■ **Exercise objective**
According to the text on scientific terms in Interstellar, what is the boundary of the region from which no escape is possible called?

Interstellar is an epic science fiction movie directed by Christopher Nolan. This movie needs a reasonable command in Physics for audience. Otherwise, you may come across with some doubts about certain things in the movie. Here's a list of some with their actual scientific descriptions.

Source: http://en.wikipedia.org/wiki/Interstellar_(film)

Poltergeist

The Ghost which Murphy speak about in her child age

In folklore and parapsychology, A Poltergeist (German for "noisy ghost") is a type of ghost or other supernatural being supposedly responsible for physical disturbances such as loud noises and objects moved around or destroyed. Most accounts of poltergeists describe movement or levitation of objects, such as furniture and cutlery, or noises such as knocking on doors. Poltergeists have also been claimed to be capable of pinching, biting, hitting and tripping people.

Wormhole

The topological space which the spaceship enters in order to heads Miller's Planet
Wormhole, officially known as an Einstein–Rosen bridge, is a hypothetical topological feature of spacetime that would fundamentally be a short cut through spacetime. A wormhole is much like a tunnel with two ends, each in separate points in spacetime.

Black Hole

The Endurance Mission was about to collect astronaut data from one of the three planets orbiting the Black Hole Gargantua

A Black hole is a region of spacetime from which gravity prevents anything, including light, from escaping. The theory of general relativity predicts that a sufficiently compact mass will deform spacetime to form a black hole. The boundary of the region from which no escape is possible is called the event horizon.

Time Dialation

The reason for Cooper and crew lost 24 years by spending some hours in the Miller's Planet

In the theory of relativity, Time Dilation is an actual difference of elapsed time between two events as measured by observers either moving relative to each other or differently situated from gravitational masses.
An accurate clock at rest with respect to one observer may be measured to tick at a different rate when compared to a second observer's own equally accurate clocks. This effect arises neither from technical aspects of the clocks nor from the fact that signals need time to propagate, but from the nature of spacetime itself.

Gravitational Singularity

The constant which Dr. Brand tried in his whole life to solve the problem of Gravity in Earth

A gravitational singularity or spacetime singularity is a location where the quantities that are used to measure the gravitational field become infinite in a way that does not depend on the coordinate system. These quantities are the scalar invariant curvatures of spacetime, which includes a measure of the density of matter.

■ **Data section**
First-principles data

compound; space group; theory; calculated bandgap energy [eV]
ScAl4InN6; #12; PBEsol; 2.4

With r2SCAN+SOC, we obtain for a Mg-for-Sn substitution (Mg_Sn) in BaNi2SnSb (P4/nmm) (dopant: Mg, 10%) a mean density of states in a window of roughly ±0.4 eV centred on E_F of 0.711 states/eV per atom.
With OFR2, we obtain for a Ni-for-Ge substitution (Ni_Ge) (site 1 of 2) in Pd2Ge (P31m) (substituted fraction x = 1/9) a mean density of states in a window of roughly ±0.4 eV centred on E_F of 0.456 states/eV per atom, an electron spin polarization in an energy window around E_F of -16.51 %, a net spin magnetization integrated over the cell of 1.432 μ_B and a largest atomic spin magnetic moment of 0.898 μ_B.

■ **Response for this exercise**
The event horizon.